# [Exercise prompt]
According to the article on a Kenyan terror suspect jailed in the US, how long a sentence did defence lawyer Silvia Pinera-Vazquez ask the court to consider for Mr Said?

# [Selected text]
[Start of Attachment]
Kenyan terror suspect jailed in US
According to a statement by the Federal Bureau of Investigations (FBI), Mohamed Hussain Said aged 27, pleaded guilty to the charge.
Mr Said admitted that he conspired to support the Al-Shabaab in Somalia, Al-Qaeda in Iraq, and AQI/al-Nusrah Front terror group based in Syria.
The terror suspect is said to have received a series of wire transfers amounting to Sh1.2 million ($11,600) from a co-conspirator Gufran Ahmed Mohammed.
He is said to have used the money to support Al-Shabaab and also recruited “experienced” fighters from the Somali-based terrorists for the AQI/al-Nusrah Front to fight in the conflict in Syria.
Mr Said admitted that he also tried to recruit other individuals to carry out attacks within the US.
In his Friday verdict, Miami based District Judge Ursula Ungaro ruled that the three groups the accused supported had intentions to attack the US and its overseas interests.
Defence lawyer Silvia Pinera-Vazquez asked the court to consider handing Mr Said a lesser eight-year sentence arguing that he never engaged in any military training and did not target the US or plot against Americans.
“There is no evidence that Mr Said’s actions were specifically intended to target the United States for attack,” she stated in her submission.
Assistant US Attorney Brian Frazier asked Judge Ungaro to sentence Mr Said and Mr Mohammed, his co-accused, the maximum 15 years jail term.
According to Mr Frazier, Mr Said had wished to assassinate former Secretary of State Hillary Clinton during her visit in Kenya in 2009.
Mrs Clinton visited the country between August 5 and 8, 2009 to attend Sub-Saharan Africa Trade and Economic Cooperation Forum in Nairobi.
[End of Attachment]
# [Given material]
[Start of Attachment]
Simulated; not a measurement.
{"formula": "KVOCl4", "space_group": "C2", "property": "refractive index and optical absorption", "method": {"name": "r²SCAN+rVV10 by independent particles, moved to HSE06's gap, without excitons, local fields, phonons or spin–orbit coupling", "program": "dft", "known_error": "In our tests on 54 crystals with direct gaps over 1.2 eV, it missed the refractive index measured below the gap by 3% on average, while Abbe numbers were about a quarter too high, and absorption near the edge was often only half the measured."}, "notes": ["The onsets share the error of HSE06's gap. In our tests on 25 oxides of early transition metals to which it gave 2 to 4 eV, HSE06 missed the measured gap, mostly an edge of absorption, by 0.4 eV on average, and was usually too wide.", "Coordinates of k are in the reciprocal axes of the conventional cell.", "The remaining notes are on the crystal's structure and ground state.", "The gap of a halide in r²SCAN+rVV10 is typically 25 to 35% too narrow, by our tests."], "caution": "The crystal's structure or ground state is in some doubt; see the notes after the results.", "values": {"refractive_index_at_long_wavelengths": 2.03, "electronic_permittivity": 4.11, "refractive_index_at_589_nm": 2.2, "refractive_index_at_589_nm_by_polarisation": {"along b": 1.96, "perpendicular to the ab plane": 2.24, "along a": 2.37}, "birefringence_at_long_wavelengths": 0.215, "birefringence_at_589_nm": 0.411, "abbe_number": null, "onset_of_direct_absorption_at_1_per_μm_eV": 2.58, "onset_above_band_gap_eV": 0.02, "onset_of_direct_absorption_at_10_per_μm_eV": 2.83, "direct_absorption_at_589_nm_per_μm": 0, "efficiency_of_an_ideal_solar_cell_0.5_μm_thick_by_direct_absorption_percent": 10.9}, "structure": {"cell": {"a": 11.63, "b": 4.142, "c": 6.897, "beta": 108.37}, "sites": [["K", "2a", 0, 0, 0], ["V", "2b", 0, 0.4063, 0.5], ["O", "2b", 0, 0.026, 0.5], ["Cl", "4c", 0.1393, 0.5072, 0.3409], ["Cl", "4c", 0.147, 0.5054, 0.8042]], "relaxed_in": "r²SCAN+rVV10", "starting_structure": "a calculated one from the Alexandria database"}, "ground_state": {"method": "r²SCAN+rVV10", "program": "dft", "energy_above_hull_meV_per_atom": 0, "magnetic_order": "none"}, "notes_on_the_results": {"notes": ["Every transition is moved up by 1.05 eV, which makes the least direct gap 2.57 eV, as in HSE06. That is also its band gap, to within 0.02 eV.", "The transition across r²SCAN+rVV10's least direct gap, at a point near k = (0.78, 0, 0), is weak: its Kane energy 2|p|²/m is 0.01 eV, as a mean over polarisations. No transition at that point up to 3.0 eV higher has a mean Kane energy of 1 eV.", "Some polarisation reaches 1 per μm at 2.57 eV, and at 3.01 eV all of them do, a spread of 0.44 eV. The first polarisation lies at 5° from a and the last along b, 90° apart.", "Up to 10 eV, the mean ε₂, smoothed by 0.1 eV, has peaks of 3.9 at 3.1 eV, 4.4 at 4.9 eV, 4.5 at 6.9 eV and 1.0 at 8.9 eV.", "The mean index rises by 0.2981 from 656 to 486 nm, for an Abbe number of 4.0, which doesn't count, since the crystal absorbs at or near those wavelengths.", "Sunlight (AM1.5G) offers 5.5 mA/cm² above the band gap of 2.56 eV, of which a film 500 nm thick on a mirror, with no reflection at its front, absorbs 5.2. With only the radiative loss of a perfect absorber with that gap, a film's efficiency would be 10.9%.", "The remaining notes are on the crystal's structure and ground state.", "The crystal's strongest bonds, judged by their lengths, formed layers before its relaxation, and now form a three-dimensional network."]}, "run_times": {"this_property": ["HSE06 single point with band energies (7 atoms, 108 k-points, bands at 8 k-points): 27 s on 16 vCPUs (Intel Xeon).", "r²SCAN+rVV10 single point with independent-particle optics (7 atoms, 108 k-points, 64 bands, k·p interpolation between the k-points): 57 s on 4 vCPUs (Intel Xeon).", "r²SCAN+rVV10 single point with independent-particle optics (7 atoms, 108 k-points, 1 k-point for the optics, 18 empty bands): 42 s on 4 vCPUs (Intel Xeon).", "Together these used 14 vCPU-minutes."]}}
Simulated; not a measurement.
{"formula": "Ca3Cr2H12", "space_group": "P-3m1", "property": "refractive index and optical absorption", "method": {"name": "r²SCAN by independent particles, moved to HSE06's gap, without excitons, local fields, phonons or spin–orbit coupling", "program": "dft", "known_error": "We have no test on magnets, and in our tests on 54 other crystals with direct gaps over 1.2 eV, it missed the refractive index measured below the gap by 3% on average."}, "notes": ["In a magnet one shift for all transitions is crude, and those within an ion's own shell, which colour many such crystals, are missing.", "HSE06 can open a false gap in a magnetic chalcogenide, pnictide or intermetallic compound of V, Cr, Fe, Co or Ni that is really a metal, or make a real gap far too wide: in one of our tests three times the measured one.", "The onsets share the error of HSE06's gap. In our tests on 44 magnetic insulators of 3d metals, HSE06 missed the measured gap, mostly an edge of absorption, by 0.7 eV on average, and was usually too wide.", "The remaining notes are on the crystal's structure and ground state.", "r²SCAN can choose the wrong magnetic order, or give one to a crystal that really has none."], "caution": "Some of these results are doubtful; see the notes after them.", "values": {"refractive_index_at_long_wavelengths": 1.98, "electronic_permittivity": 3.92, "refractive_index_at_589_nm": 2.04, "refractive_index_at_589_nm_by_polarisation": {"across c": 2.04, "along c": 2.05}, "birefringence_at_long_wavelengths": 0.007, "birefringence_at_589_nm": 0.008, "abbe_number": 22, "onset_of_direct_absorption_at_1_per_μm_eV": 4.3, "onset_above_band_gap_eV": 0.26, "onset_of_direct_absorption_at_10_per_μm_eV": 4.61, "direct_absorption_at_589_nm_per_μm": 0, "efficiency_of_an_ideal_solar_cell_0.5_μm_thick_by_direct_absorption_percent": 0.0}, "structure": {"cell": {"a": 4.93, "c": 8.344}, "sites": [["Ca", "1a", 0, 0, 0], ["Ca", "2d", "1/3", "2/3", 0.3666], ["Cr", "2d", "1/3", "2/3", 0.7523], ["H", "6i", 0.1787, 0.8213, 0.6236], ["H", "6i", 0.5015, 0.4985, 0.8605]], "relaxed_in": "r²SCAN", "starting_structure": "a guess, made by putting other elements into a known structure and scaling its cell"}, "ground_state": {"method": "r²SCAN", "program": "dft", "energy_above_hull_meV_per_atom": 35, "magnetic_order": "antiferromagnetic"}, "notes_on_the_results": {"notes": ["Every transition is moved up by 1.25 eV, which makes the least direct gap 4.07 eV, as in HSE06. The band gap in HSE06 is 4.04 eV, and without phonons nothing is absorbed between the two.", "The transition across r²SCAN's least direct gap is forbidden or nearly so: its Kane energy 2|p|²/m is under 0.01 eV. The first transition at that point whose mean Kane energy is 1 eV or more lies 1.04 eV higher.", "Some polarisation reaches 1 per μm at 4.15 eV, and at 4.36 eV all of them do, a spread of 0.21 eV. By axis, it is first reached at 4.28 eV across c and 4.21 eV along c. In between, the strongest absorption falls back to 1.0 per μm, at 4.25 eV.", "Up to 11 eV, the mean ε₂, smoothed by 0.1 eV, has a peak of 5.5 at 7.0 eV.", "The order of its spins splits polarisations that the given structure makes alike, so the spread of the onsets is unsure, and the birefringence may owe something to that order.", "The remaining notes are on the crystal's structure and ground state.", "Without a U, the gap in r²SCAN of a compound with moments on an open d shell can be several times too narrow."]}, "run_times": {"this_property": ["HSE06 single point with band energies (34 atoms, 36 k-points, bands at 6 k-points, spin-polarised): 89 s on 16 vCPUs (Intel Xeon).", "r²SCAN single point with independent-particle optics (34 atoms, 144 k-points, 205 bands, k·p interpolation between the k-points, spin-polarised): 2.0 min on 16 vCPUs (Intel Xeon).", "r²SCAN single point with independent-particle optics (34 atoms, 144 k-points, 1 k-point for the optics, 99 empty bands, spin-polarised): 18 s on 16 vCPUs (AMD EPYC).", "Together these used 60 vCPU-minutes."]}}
[End of Attachment]
# [Exercise response]
Eight years.